My assignment is the following:
Prove that if a tree that has a vertex $v$ of degree $k > 1$ has at least $k$ leaves.
$\delta_T(v)$ means the degree of $v$ in the tree $T$
This is the approach I have:
Let there be a tree $T$. By statement we know that there is a vertex of degree $ k> 1 $. This means that there is a vertex that has more than one edge and also has an equal or greater number of edges than any other $ T $ vertex. Let the previous vertex be the vertex $ v '$. Since it has a degree $ k > 1 $, then it is not a leaf.
Because of the Handshaking Lemma, the sum of the degrees of the vertices is twice the number of edges, then: $$\sum_{v\in V}{\delta_T(v)}=2|E|\ (1)$$ By property of trees, we know that $ | E | = | V | -1 $ $ (2) $.

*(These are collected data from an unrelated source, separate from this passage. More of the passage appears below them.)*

Computed values

Compound & Symmetry & System & Theory & Calculated band gap [eV] & experiment \\
\hline
Hf2Zr & P-3m1 & at 1 GPa & SCAN & 0.00 & - \\
SiSe2 & Pa-3 & - & LDA & 0.00 & SiSe2 (phase not stated): band gap = 2.4 eV \\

Computed values

crystal	symmetry	system	theory	remark	volume [Å³ per atom]	experiment
NbGa	Cmcm	(010) biaxial strain, ε = -0.5%	TM	-	16.2	-
NaYO₂ (sodium yttrium oxide)	P6₃/mmc	-	r2SCAN+SOC	-	14.0	NaYO2 (C2/c): volume 13.62 Å³/atom (diffraction)
Cd₂STe	Pmn2₁	at 0.5 gigapascals	DFT-PBEsol	-	28.7	-
RhNiP	F-43m	-	DFT-PBEsol	-	12.7	-
Sr₃La₃AlGa₂Si₃	C2	-	HSEsol	-	27.5	-
K2NiF4-type rubidium tetrafluorozincate	-	-	AM05	-	17.1	-
In₂GaAlAs₄	I4̄	-	HISS+SOC	-	25.0	-
Al₅P₃As₂	Imm2	at 4 gigapascals	PET-OMAD-S (machine-learned potential)	-	20.4	-
CsIn₂NbTe₄	I4̄2m	-	DFT-r2SCAN	-	39.7	-
CoPt8	I4/mmm	-	r2SCAN+rVV10	-	14.8	-
BaSrLaTaO₆	Cm	-	SevenNet-0 (machine-learned potential)	-	16.1	-
Br₂ICl	C2/m	(001) biaxial strain, ε = -3%	HSE06+D3	-	35.9	-
CsHO	Cmc2₁	-	DFT-PBEsol	-	17.5	-
Li₂O (lithia)	P4₂/mnm	+1.5% [100] uniaxial strain	DFT-r2SCAN	doubtful: the cell isn't fully relaxed	9.3	unstrained Li2O (Fm-3m): volume 8.18 Å³/atom (diffraction)
K₂CaIBr₃	Cm	+3% [010] uniaxial strain	MACE-MPA-0 (machine-learned potential)	-	37.1	-
CdSnS2	P63mc	-	rVV10	-	27.2	-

Calculated properties

crystal & symmetry & case & theory & remark & substitution energy [eV] \\
\hline
MgY$_3$O & No. 12 & B$_{O}$ center, site fraction 1/7 & GGA-PBEsol & - & 6.12 \\
NaTl$_3$Cu$_4$Te$_2$O$_{12}$ & No. 12 & Sb$_{Cu}$ center, site fraction 1/8 & GGA-PBEsol & not the ground state & -0.71 \\
rock-salt tantalum carbide & No. 225 & Ag$_{Ta}$ center, site fraction 1/27 & r²SCAN+SOC & - & 5.54 \\
RhCo$_8$S$_8$ & No. 139 & P$_{S}$ center (5-fold site), site fraction 1/16 & PET-OMat-S (machine-learned potential) & - & -0.03 \\
Pb$_4$Sn$_2$S$_5$Se & No. 6 & Br$_{S}$ center (site 1 of 5), site fraction 1/20 & rVV10 & doubtful & -0.17 \\
CaGe2 & P-3m1 & Y substituting for Ca (7-fold site), 1 in 12 & GGA-PBEsol & - & 0.10 \\
CaCo$_5$ & No. 191 & Ta$_{Ca}$ center, site fraction 1/6 & BEEF-vdW & doubtful: it includes the strain energy of another functional's geometry & 0.07 \\
PdZn7 & Fm-3m & In substituting for Zn (next to 12 Zn), 1 in 28 & r²SCAN & doubtful & 0.87 \\
Ti2Rh & I4/mmm & Sb substituting for Ti, 1 in 18 & GGA-PBEsol & - & 0.02 \\
Cu2HgSiS2Te2 & C2 & Ag substituting for Cu, 1 in 8 & GGA-PBEsol & - & 0.22 \\
Co$_3$Si & No. 194 & Ru$_{Co}$ center, site fraction 1/18 & GGA-PBEsol & - & 0.49 \\
PtAg$_3$ & No. 139 & Au$_{Ag}$ center (site 1 of 2), site fraction 1/24 & HSE & doubtful: it includes the strain energy of another functional's geometry & -0.10 \\
Ti3IrPdIn3 & P-6 & Mn substituting for Ti, 1 in 9 & PET-OMat-S (machine-learned potential) & - & 1.06 \\
Na$_2$PbMnCl$_6$ & No. 146 & Br$_{Cl}$ center (site 1 of 2), site fraction 1/24 & HSE & - & 0.37 \\
K$_2$PbHgCl$_6$ & No. 146 & Ba$_{K}$ center (site 2 of 2), site fraction 1/6 & optB88-vdW & doubtful: it includes the strain energy of another functional's geometry & -2.12 \\
In$_3$AlPAs$_3$ & No. 6 & Pb$_{Al}$ center, site fraction 1/4 & PET-OMat-S (machine-learned potential) & - & 1.37 \\
CaF2-type cobalt disilicide & - & Mg$_{Si}$ center, site fraction 1/16 & LDA & doubtful: it includes the strain energy of another functional's geometry & 1.50 \\
B2 CoGa & - & Pd$_{Co}$ center, site fraction 1/16 & GGA-PBEsol & - & -0.04 \\
Sr$_2$TaNb$_4$O$_9$ & No. 123 & C$_{O}$ center (next to 2 Ta), site fraction 1/18 & r²SCAN+D3(BJ) & - & 5.39 \\
sodium tetraselenide & No. 122 & Bi$_{Se}$ center (4-fold site), site fraction 1/32 & vdW-DF3-opt2 & doubtful: it includes the strain energy of another functional's geometry & 0.91 \\
Ti$_3$Al$_7$ & No. 2 & In$_{Al}$ center (site 3 of 4), site fraction 1/21 & PET-OMAD-S (machine-learned potential) & - & 0.62 \\
MgZr$_2$N$_3$ & No. 62 & Sn$_{Mg}$ center, site fraction 1/8 & PET-OMat-S (machine-learned potential) & - & 4.27 \\
C15 TiCr$_2$ & - & Zr$_{Cr}$ center, site fraction 1/16 & HSE & - & 1.12 \\
Ga2AlPAs2 & C2 & Mg substituting for Ga (next to 3 As and 1 P), 1 in 12 & HSE & doubtful: it includes the strain energy of another functional's geometry & 1.01 \\
LaCu$_3$O$_4$ & No. 223 & Zn$_{Cu}$ center, site fraction 1/12 & r²SCAN & - & -0.95 \\
Ba2MgBiO6 & Fm-3m & Cd substituting for Mg, 1 in 4 & r²SCAN & doubtful: two programs disagree under PBEsol & 3.96 \\
CdHg$_2$Te$_3$ & No. 6 & Ga$_{Hg}$ center (site 3 of 4), site fraction 1/8 & SCAN+rVV10 & doubtful: it includes the strain energy of another functional's geometry & 0.20 \\
NbRu$_2$Al & Fm-3m, No. 225 & Bi dopant on an Al site, 1 out of 8 & r²SCAN & - & 4.19 \\
In$_2$Ga$_3$P$_3$As$_2$ & No. 8 & Mg$_{Ga}$ center (site 2 of 3), site fraction 1/9 & LDA & doubtful: it includes the strain energy of another functional's geometry & 0.21 \\
ZrPd$_2$Au & No. 139 & Cu$_{Pd}$ center, site fraction 1/16 & LDA & doubtful: it includes the strain energy of another functional's geometry & 1.16 \\
Al$_4$As$_3$Sb & No. 121 & P$_{As}$ center (site 1 of 2), site fraction 1/15 & HSE & - & -0.07 \\
Ga$_5$Al$_3$As$_8$ & No. 115 & Si$_{As}$ center (next to 1 Al and 3 Ga), site fraction 1/32 & r²SCAN+rVV10 & doubtful: it includes the strain energy of another functional's geometry & 1.85 \\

Replacing $ (2) $ in $ (1) $, we can say that $$\sum_{v\in V}{\delta_T(v)}=2|V|-2\ (*)$$ If we define $ L $ as the set of all the leaves of $ T $. The degree of all vertices that are not leaves is at least 2. Then: $$\sum_{v\in V}{\delta_T(v)}=\delta_T(v')+\sum_{v\in L}{\delta_T(v)}+\sum_{v\in V\backslash(L\cup [v'])}{\delta_T(v)}$$
In the case that all the leaves have degree 1 in $ T $ and assuming that the degree of $ v '$ is $ k $: $$\sum_{v\in V}{\delta_T(v)}\geq k+|L|+2(|V|-|L|-1)$$ $$\sum_{v\in V}{\delta_T(v)}\geq k-|L|+2|V|-2$$
Replacing $ (*) $ in the previous inequality: $$2|V|-2\geq k-|L|+2|V|-2$$ $$|L|\geq k$$ This translates into the fact that the amount of leaves that exist in the tree must be at least the amount equal to the largest degree that has a vertex in the whole tree.
Is there anything to add to this solution? Maybe something to fix?
Thank you in advance.